• [The problem]: The whole answer is the data below, retyped exactly.

• [Data]:
━━━

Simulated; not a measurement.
{"formula": "Y6GeAs2Se3", "space_group": "C2/m", "property": "Bader charges", "method": {"name": "r²SCAN, with Bader's analysis of the density", "program": "our DFT code", "known_error": "In our tests on over 100 crystals, our DFT code's and VASP's mean charges of an element differed by 0.01 e in the median, and by about 0.3 e at most, in perchlorates, where our DFT code's match a calculation with all the electrons."}, "notes": ["A Bader charge is not an oxidation state: in a salt it's usually smaller, and in an alloy it also counts how the atoms share the space.", "Our own script averages the atoms' charges, and gives any maximum of the density on a bond between two like atoms of a non-metal or metalloid to those atoms.", "Electrons between the atoms, as in an electride, count as an atom's unless the density has a maximum there."], "values": {"mean_charges_e": {"Y": 1.77, "Ge": -2.15, "As": -1.95, "Se": -1.53}, "mean_basin_volumes_Å3": {"Y": 15.9, "Ge": 34.0, "As": 33.3, "Se": 32.9}}, "structure": {"cell": {"a": 17.946, "b": 4.106, "c": 8.235, "beta": 103.44}, "sites": [["Y", "4i", 0.162, 0, 0.0882], ["Y", "4i", 0.1691, 0, 0.5764], ["Y", "4i", 0.498, 0, 0.7599], ["Ge", "2a", 0, 0, 0], ["As", "4i", 0.3328, 0, 0.6656], ["Se", "2c", 0, 0, 0.5], ["Se", "4i", 0.3321, 0, 0.1674]], "relaxed_in": "r²SCAN", "starting_structure": "a calculated one from the Alexandria database"}, "ground_state": {"method": "r²SCAN", "program": "our DFT code", "energy_above_hull_meV_per_atom": 6, "magnetic_order": "none"}, "run_times": {"this_property": ["Our DFT code, r²SCAN single point with Bader charges (12 atoms, 288 k-points): 21 s on 16 vCPUs (AMD EPYC)."]}}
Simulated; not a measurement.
{"formula": "CaBi2F8", "space_group": "C2/m", "property": "lattice thermal conductivity", "of": {"temperature_K": 300}, "method": {"name": "harmonic phonons by finite displacements in r²SCAN", "program": "Our DFT code for the forces and phonopy 4.13 for the interpolation, with our own scripts for the force constants and sums", "known_error": "In our tests of r²SCAN, 11 of 136 crystals with a measured structure had an imaginary mode, and in 7 crystals whose lowest mode was at 20i to 73i cm⁻¹, VASP's lay within 9 cm⁻¹ of it."}, "notes": ["Wavevectors q are in the reciprocal axes of the conventional cell. After ≡ comes the shortest equivalent one.", "The vibrations are calculated without spin–orbit coupling, which can shift them with such heavy atoms.", "The remaining notes are on the crystal's structure and ground state.", "Without spin–orbit coupling, the gap in r²SCAN of a compound of Pb, Bi or Po can be far wider than the real one, as it is in PbTe and Bi₂Te₃.", "With spin–orbit coupling a gap in r²SCAN is usually too narrow, so it needn't be nearer the real one than the gap without."], "caution": "Some of these results are doubtful; see the notes after them.", "values": {"conductivity_W_per_m_K": null}, "structure": {"cell": {"a": 7.057, "b": 10.289, "c": 4.31, "beta": 104.63}, "sites": [["Ca", "2a", 0, 0, 0], ["Bi", "4h", 0, 0.3182, 0.5], ["F", "4g", 0, 0.2293, 0], ["F", "4i", 0.3456, 0, 0.1734], ["F", "8j", 0.1866, 0.1332, 0.583]], "relaxed_in": "r²SCAN", "starting_structure": "a calculated one from the Alexandria database"}, "ground_state": {"method": "r²SCAN", "program": "our DFT code", "energy_above_hull_meV_per_atom": 73, "magnetic_order": "none"}, "notes_on_the_results": {"notes": ["No conductivity was calculated, since the Boltzmann equation needs every phonon to be real.", "There are imaginary modes at 6 of the 6 wavevectors that were calculated. The lowest calculated mode is 121i cm⁻¹ at the zone-boundary point q = (1, 0, 0) ≡ (0, 1, 0). It has 83% of its kinetic energy on Ca and 17% on F, and moves the atoms mostly along c. Ca moves furthest. So the crystal would distort at 0 K, unless zero-point motion prevents it. Heat can make such a structure stable, which harmonic phonons can't show."]}, "run_times": {"this_property": ["Our DFT code, r²SCAN single point, 23 runs (11 atoms, 96 k-points): 7 to 31 s each on 4 vCPUs, summing to 7.0 min.", "Our DFT code, r²SCAN single point, 67 runs (22 atoms, 48 k-points): 6 to 25 s each on 16 vCPUs, summing to 13 min.", "Our DFT code, r²SCAN DFPT permittivity and Born charges with their ground state (11 atoms, 80 k-points, further k-points of its own for the field's response): 6 s on 16 vCPUs (AMD EPYC).", "phonopy, phonon spectrum and thermal properties from given force constants (11 atoms): 4 s on 4 vCPUs (AMD EPYC).", "phonopy, phonon density of states from given force constants (11 atoms): 3 s on 4 vCPUs (AMD EPYC).", "Together these used 3.9 vCPU-hours."]}}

━━━

• [Response to this task]:
Simulated; not a measurement.
{"formula": "Y6GeAs2Se3", "space_group": "C2/m", "property": "Bader charges", "method": {"name": "r²SCAN, with Bader's analysis of the density", "program": "our DFT code", "known_error": "In our tests on over 100 crystals, our DFT code's and VASP's mean charges of an element differed by 0.01 e in the median, and by about 0.3 e at most, in perchlorates, where our DFT code's match a calculation with all the electrons."}, "notes": ["A Bader charge is not an oxidation state: in a salt it's usually smaller, and in an alloy it also counts how the atoms share the space.", "Our own script averages the atoms' charges, and gives any maximum of the density on a bond between two like atoms of a non-metal or metalloid to those atoms.", "Electrons between the atoms, as in an electride, count as an atom's unless the density has a maximum there."], "values": {"mean_charges_e": {"Y": 1.77, "Ge": -2.15, "As": -1.95, "Se": -1.53}, "mean_basin_volumes_Å3": {"Y": 15.9, "Ge": 34.0, "As": 33.3, "Se": 32.9}}, "structure": {"cell": {"a": 17.946, "b": 4.106, "c": 8.235, "beta": 103.44}, "sites": [["Y", "4i", 0.162, 0, 0.0882], ["Y", "4i", 0.1691, 0, 0.5764], ["Y", "4i", 0.498, 0, 0.7599], ["Ge", "2a", 0, 0, 0], ["As", "4i", 0.3328, 0, 0.6656], ["Se", "2c", 0, 0, 0.5], ["Se", "4i", 0.3321, 0, 0.1674]], "relaxed_in": "r²SCAN", "starting_structure": "a calculated one from the Alexandria database"}, "ground_state": {"method": "r²SCAN", "program": "our DFT code", "energy_above_hull_meV_per_atom": 6, "magnetic_order": "none"}, "run_times": {"this_property": ["Our DFT code, r²SCAN single point with Bader charges (12 atoms, 288 k-points): 21 s on 16 vCPUs (AMD EPYC)."]}}
Simulated; not a measurement.
{"formula": "CaBi2F8", "space_group": "C2/m", "property": "lattice thermal conductivity", "of": {"temperature_K": 300}, "method": {"name": "harmonic phonons by finite displacements in r²SCAN", "program": "Our DFT code for the forces and phonopy 4.13 for the interpolation, with our own scripts for the force constants and sums", "known_error": "In our tests of r²SCAN, 11 of 136 crystals with a measured structure had an imaginary mode, and in 7 crystals whose lowest mode was at 20i to 73i cm⁻¹, VASP's lay within 9 cm⁻¹ of it."}, "notes": ["Wavevectors q are in the reciprocal axes of the conventional cell. After ≡ comes the shortest equivalent one.", "The vibrations are calculated without spin–orbit coupling, which can shift them with such heavy atoms.", "The remaining notes are on the crystal's structure and ground state.", "Without spin–orbit coupling, the gap in r²SCAN of a compound of Pb, Bi or Po can be far wider than the real one, as it is in PbTe and Bi₂Te₃.", "With spin–orbit coupling a gap in r²SCAN is usually too narrow, so it needn't be nearer the real one than the gap without."], "caution": "Some of these results are doubtful; see the notes after them.", "values": {"conductivity_W_per_m_K": null}, "structure": {"cell": {"a": 7.057, "b": 10.289, "c": 4.31, "beta": 104.63}, "sites": [["Ca", "2a", 0, 0, 0], ["Bi", "4h", 0, 0.3182, 0.5], ["F", "4g", 0, 0.2293, 0], ["F", "4i", 0.3456, 0, 0.1734], ["F", "8j", 0.1866, 0.1332, 0.583]], "relaxed_in": "r²SCAN", "starting_structure": "a calculated one from the Alexandria database"}, "ground_state": {"method": "r²SCAN", "program": "our DFT code", "energy_above_hull_meV_per_atom": 73, "magnetic_order": "none"}, "notes_on_the_results": {"notes": ["No conductivity was calculated, since the Boltzmann equation needs every phonon to be real.", "There are imaginary modes at 6 of the 6 wavevectors that were calculated. The lowest calculated mode is 121i cm⁻¹ at the zone-boundary point q = (1, 0, 0) ≡ (0, 1, 0). It has 83% of its kinetic energy on Ca and 17% on F, and moves the atoms mostly along c. Ca moves furthest. So the crystal would distort at 0 K, unless zero-point motion prevents it. Heat can make such a structure stable, which harmonic phonons can't show."]}, "run_times": {"this_property": ["Our DFT code, r²SCAN single point, 23 runs (11 atoms, 96 k-points): 7 to 31 s each on 4 vCPUs, summing to 7.0 min.", "Our DFT code, r²SCAN single point, 67 runs (22 atoms, 48 k-points): 6 to 25 s each on 16 vCPUs, summing to 13 min.", "Our DFT code, r²SCAN DFPT permittivity and Born charges with their ground state (11 atoms, 80 k-points, further k-points of its own for the field's response): 6 s on 16 vCPUs (AMD EPYC).", "phonopy, phonon spectrum and thermal properties from given force constants (11 atoms): 4 s on 4 vCPUs (AMD EPYC).", "phonopy, phonon density of states from given force constants (11 atoms): 3 s on 4 vCPUs (AMD EPYC).", "Together these used 3.9 vCPU-hours."]}}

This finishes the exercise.